TASK DIRECTIONS =>
Exactly reproduce the lines beginning with the line that includes "26. tetragonal LaGaH4F2" and ending with the last line of the data.

RECORDS PROVIDED =>
DFT results

1. As2Se3 (C2/m): HSE06+D3 volume 24.1 Å³ per atom; vs lab value: volume 23.13 Å³/atom (diffraction)
2. tetragonal AgIn8 (I4/mmm, no. 139), pressurized to 2 GPa: GGA-PBEsol volume 23.1 Å³ per atom
3. SiBiTe3 (R-3): rev-vdW-DF2 volume 33.3 Å³ per atom
4. rhombohedral Sc4Co2NiZn (R-3m, no. 166): GGA-PBEsol elastic constant C33 180.9 GPa, elastic constant C44 48.34 GPa, Poisson's ratio (Hill average) 0.318, longitudinal speed of sound in a polycrystal 5.627 km/s, transverse speed of sound in a polycrystal 2.906 km/s, elastic Debye temperature 388.6 K
5. cubic MgPb3Se4 (P-43m, no. 215): evGW0@r2SCAN calculated smallest direct gap 1.612 eV
6. C5H10N2Te2 (C2/c): LDA hole mass (harmonic mean over directions) 1.011 m_e
7. rhombohedral Hf3TiSe8 (R-3m, no. 166), using the Hf3TiS8 cell parameters: rev-vdW-DF2 density of states within about 0.4 eV of the Fermi level 0.215 states/eV per atom, shear modulus (Hill average) 25.94 GPa, Young's modulus (Hill average) 69.01 GPa, elastic constant C11 135.9 GPa, elastic constant C12 41.24 GPa, elastic constant C13 39.41 GPa
8. orthorhombic Sc6ZnAl5 (Cmmm, no. 65): PET-OMat-S (machine-learned potential) lowest optical phonon at the zone centre (negative if imaginary) 53.10 cm⁻¹
9. monoclinic FeGaSi (C2/m, no. 12): r²SCAN magnetic moment 0.21 μB per atom
10. monoclinic Sn2H2Cl4 (P21/c, no. 14): PBEsol+D3(BJ) electron effective mass 1.64 electron masses
11. hexagonal Mg2CuAl (P63/mmc, no. 194): GGA-PBEsol formation energy -0.08 eV per atom
12. orthorhombic ZrCoSi (Pnma, no. 62), +3% equibiaxial strain in (100): PET-OMAD-S (machine-learned potential) energy relative to the unstrained cell 23.34 meV/atom, mean in-plane stress, positive in tension 8.498 GPa
13. rhombohedral Sc3IrO (R-3c, no. 167): BLYP (remark: doubtful: it includes the strain energy of another functional's geometry) formation energy -1.83 eV per atom
14. orthorhombic CsKBi3 (Fmmm, no. 69): MVS density of states within about 0.2 eV of the Fermi level 0.157 states/eV per atom
15. monoclinic Au2MgSiS3Se (Cm, no. 8): WC hole mass (harmonic mean over directions) 0.458 m_e
16. tetragonal Pb4GeSe5 (I4, no. 79): PET-MAD-S 1.6 (machine-learned potential) lowest optical phonon at the zone centre (negative if imaginary) -45.68 cm⁻¹
17. Ir3Pt4Cu (P4/mmm), on the lattice of Co3Pt4Cu: LDA+SOC density of states within about 0.2 eV of the Fermi level 1.165 states/eV per atom
18. In3ScO6 (R-3): MACE-MPA-0 (machine-learned potential) (remark: without LO-TO splitting) highest zone-center phonon 613 cm⁻¹
19. MgTiS3 (C2/c): MACE-MPA-0 (machine-learned potential) bulk modulus 46 GPa
20. monoclinic HfZrO4 (Pm, no. 6): GW (G₀W₀@PBE) calculated smallest direct gap 5.384 eV
21. monoclinic SrBaO4 (C2/m, no. 12): MACE-MPA-0 (machine-learned potential) lowest optical phonon at the zone centre (negative if imaginary) 86.63 cm⁻¹
22. TiTa4Hf5 (P4/mmm): GGA-PBEsol bulk modulus 134 GPa
23. orthorhombic NbFeIrNi (Pmmm, no. 47), ↑↑↓: GGA-PBEsol magnetic moment 0.15 μB per atom
24. tetragonal GeCl2F (I4/mmm, no. 139): AM05 formation energy -1.15 eV per atom
25. orthorhombic BaSrPt2Sn6 (Amm2, no. 38): TM (remark: doubtful) density of states within about 0.2 eV of the Fermi level 0.412 states/eV per atom
26. tetragonal LaGaH4F2 (I4/mmm, no. 139): SevenNet-0 (machine-learned potential) lowest optical phonon at the zone centre (negative if imaginary) -108.7 cm⁻¹
27. triclinic Li2Ba7Pb2P12O40 (P-1, no. 2): vdW-DF-cx calculated smallest direct gap 4.791 eV
28. tetragonal CsRbH2Cl4 (I422, no. 97), pressurized to 0.5 GPa: GGA-PBEsol calculated smallest direct gap 5.491 eV
29. Ta4FeZn (P4/mmm): MACE-MPA-0 (machine-learned potential) (remark: without LO-TO splitting) highest zone-center phonon 169 cm⁻¹
30. triclinic ZnTl3AsSe4 (P1, no. 1), under biaxial strain of +1% in the (001) plane, other dimensions fixed: r²SCAN energy relative to the unstrained cell 1.096 meV/atom, mean in-plane stress, positive in tension 0.654 GPa
31. tetragonal Cs2K2Mg4Sb3As (I4mm, no. 107): HSE calculated band gap 1.59 eV
32. tetragonal CsRbCa2As2 (P4mm, no. 99): HSE calculated band gap 1.97 eV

TASK SOLUTION =>
26. tetragonal LaGaH4F2 (I4/mmm, no. 139): SevenNet-0 (machine-learned potential) lowest optical phonon at the zone centre (negative if imaginary) -108.7 cm⁻¹
27. triclinic Li2Ba7Pb2P12O40 (P-1, no. 2): vdW-DF-cx calculated smallest direct gap 4.791 eV
28. tetragonal CsRbH2Cl4 (I422, no. 97), pressurized to 0.5 GPa: GGA-PBEsol calculated smallest direct gap 5.491 eV
29. Ta4FeZn (P4/mmm): MACE-MPA-0 (machine-learned potential) (remark: without LO-TO splitting) highest zone-center phonon 169 cm⁻¹
30. triclinic ZnTl3AsSe4 (P1, no. 1), under biaxial strain of +1% in the (001) plane, other dimensions fixed: r²SCAN energy relative to the unstrained cell 1.096 meV/atom, mean in-plane stress, positive in tension 0.654 GPa
31. tetragonal Cs2K2Mg4Sb3As (I4mm, no. 107): HSE calculated band gap 1.59 eV
32. tetragonal CsRbCa2As2 (P4mm, no. 99): HSE calculated band gap 1.97 eV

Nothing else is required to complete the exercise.